For the purposes of this discussion, plants do photosynthesis (CO2 > oxygen + sugars etc) whilst fungi, like animals, do respiration (oxygen + sugars etc > CO2).

As [fgh] points out, you need plants up there, not fungi. I'd suggest algae, though I still don't think it'd work.

Basepair, Jun 11 2005
  

       //I still don't think it'd work.// Well, I think that's what they whole idea of the Halfbakery is about.

froglet, Jun 12 2005
  

       [basepair] I think you've got me wrong - I never intended to say that funghi fixed CO2 - I was responding to [worldengineer]'s assertion (with which I agree) that _plants_ don't convert energy to mass, but they do use solar radiation, CO2 and water to produce sugar.
My reading of the idea was, that given a slightly positively buoyant blimp, plants suspended below, watered by clouds and fed on atmospheric CO2 would cause the mass of the ballast to increase and hence the blimp to descend. Any funghi growing on the plants would increase in mass but mostly at the expense of the mass of the plants. (I think that is what thought)

**Assigned task**
According to the blimp discussion, what does Basepair suggest using in place of fungi?

**Dataset content**

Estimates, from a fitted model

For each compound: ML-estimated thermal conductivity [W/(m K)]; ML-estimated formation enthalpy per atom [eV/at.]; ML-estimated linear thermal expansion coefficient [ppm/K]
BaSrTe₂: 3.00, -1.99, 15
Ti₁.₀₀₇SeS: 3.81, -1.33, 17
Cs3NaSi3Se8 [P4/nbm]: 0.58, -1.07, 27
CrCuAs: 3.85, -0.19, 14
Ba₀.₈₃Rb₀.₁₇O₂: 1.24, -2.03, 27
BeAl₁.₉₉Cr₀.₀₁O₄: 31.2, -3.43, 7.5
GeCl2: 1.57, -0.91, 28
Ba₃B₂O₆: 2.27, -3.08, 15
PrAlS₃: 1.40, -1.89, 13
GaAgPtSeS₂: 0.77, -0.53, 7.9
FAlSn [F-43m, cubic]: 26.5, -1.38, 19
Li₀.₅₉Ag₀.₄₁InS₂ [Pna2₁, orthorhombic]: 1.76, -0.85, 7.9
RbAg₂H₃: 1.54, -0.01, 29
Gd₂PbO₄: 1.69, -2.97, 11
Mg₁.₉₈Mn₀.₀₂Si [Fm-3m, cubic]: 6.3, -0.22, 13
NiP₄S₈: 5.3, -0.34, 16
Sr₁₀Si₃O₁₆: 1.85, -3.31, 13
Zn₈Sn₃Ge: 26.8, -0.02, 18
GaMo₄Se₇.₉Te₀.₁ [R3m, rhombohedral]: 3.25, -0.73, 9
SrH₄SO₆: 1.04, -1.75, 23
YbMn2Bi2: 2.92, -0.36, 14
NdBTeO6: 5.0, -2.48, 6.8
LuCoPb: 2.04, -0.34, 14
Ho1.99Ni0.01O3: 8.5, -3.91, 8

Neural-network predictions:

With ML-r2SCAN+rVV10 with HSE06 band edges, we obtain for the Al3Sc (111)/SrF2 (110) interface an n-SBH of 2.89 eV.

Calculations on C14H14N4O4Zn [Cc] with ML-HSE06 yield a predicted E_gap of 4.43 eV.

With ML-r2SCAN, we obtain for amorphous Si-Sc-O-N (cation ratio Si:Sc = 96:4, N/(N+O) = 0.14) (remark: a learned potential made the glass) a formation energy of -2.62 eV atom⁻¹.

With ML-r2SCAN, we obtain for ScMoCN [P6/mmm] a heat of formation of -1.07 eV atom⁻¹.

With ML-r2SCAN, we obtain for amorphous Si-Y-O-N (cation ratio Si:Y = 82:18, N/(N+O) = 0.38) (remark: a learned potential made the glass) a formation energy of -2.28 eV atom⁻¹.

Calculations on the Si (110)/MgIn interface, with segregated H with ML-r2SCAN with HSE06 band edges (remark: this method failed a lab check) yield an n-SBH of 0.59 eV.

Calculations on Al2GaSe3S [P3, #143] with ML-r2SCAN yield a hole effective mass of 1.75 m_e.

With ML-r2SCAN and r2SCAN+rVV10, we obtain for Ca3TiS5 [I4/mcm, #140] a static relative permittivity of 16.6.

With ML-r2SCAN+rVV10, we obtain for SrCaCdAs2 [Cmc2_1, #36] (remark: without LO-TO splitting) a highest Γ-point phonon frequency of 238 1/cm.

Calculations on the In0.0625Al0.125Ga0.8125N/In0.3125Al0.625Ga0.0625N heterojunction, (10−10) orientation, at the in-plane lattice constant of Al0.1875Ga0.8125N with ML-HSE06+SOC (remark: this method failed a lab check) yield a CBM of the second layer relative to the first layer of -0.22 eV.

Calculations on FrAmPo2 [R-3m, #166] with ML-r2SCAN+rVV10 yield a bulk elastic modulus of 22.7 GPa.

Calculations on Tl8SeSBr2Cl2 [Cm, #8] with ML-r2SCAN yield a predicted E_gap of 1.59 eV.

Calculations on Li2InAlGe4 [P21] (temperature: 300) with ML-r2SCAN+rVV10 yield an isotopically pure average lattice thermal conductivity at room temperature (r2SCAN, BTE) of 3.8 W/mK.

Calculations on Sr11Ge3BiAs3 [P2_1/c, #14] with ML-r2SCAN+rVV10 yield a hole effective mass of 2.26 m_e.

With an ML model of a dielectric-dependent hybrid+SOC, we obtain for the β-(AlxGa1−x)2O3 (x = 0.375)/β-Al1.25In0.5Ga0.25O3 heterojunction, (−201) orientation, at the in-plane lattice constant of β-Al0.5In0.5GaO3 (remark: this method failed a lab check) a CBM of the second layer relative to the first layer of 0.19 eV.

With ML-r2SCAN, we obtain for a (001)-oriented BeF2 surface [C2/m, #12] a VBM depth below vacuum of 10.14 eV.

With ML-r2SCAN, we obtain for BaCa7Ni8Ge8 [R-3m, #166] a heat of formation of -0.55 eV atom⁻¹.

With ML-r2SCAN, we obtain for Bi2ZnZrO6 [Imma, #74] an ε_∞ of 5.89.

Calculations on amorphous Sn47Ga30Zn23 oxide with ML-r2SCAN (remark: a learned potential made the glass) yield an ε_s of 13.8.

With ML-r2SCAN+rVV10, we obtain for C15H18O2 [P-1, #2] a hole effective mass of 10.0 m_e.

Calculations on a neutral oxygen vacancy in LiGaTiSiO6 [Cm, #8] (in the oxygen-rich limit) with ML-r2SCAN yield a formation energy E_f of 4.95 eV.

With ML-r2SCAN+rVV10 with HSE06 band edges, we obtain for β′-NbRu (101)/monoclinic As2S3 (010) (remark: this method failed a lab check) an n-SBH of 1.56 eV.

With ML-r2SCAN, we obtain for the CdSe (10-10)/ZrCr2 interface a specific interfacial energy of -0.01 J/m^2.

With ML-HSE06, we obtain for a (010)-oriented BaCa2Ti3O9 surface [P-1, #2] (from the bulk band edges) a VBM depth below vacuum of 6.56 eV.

--

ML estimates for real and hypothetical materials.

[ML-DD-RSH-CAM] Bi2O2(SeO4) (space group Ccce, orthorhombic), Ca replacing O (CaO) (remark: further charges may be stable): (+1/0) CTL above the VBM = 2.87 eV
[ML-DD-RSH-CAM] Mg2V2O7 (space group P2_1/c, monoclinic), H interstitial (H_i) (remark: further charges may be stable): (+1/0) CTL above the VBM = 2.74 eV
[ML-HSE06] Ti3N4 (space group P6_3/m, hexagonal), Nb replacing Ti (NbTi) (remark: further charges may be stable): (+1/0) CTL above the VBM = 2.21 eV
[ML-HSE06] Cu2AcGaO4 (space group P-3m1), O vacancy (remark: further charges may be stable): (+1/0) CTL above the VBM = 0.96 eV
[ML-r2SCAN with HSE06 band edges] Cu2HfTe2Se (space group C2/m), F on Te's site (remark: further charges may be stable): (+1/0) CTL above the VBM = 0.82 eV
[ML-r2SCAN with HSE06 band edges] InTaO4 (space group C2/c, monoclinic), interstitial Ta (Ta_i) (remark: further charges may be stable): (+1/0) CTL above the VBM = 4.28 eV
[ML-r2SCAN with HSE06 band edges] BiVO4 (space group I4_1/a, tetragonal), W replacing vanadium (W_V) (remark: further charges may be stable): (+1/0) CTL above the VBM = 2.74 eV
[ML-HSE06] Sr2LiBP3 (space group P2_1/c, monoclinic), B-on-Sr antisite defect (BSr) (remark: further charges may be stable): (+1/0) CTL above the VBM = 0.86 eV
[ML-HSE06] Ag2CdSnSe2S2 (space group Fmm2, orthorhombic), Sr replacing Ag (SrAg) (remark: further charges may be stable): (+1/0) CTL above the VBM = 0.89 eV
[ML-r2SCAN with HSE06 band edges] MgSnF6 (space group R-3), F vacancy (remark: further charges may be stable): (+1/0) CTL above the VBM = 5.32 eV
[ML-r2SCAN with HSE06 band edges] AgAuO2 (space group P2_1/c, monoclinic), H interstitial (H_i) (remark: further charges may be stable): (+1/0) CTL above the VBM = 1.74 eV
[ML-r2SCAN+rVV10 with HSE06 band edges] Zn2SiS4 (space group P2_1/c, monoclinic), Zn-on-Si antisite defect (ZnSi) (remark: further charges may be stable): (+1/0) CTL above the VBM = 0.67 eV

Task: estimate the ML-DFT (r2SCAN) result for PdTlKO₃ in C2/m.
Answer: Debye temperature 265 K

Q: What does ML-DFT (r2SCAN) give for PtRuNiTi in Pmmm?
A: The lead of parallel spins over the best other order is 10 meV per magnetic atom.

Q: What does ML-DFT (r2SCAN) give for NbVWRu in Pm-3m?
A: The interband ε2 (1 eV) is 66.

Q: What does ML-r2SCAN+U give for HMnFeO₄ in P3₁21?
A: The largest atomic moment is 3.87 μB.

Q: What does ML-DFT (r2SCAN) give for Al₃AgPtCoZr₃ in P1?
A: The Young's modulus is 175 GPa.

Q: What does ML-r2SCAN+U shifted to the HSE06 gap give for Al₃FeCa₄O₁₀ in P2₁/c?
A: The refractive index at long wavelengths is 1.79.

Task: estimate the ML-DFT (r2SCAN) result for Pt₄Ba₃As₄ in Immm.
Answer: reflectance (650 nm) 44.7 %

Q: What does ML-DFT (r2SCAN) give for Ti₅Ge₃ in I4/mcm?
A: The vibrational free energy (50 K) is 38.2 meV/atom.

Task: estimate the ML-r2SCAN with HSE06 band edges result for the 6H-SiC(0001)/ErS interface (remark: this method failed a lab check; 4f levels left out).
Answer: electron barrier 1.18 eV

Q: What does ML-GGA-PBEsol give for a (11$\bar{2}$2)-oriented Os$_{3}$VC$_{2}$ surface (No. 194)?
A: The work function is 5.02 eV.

--

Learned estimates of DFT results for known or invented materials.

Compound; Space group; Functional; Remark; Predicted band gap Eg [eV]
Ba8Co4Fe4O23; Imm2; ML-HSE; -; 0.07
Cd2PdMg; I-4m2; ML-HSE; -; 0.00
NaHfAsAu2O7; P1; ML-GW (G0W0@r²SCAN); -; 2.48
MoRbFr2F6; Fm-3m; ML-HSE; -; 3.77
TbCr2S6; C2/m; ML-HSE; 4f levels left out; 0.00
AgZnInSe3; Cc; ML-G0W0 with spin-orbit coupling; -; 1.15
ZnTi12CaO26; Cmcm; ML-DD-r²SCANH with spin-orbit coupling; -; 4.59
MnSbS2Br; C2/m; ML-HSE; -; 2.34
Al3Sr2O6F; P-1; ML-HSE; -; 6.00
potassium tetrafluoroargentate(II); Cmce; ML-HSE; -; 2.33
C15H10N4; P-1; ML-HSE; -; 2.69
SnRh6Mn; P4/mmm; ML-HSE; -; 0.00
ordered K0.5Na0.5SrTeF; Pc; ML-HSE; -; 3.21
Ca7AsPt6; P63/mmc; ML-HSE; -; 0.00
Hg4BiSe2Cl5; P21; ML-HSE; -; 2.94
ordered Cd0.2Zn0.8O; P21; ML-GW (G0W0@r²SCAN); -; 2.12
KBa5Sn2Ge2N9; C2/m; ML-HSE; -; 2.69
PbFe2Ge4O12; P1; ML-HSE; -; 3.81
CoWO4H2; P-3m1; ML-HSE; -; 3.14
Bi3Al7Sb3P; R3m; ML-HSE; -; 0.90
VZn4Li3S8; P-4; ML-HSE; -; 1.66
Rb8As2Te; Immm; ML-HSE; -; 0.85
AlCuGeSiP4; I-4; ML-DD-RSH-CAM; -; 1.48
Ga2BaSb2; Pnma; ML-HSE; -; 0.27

**Output below**
Algae.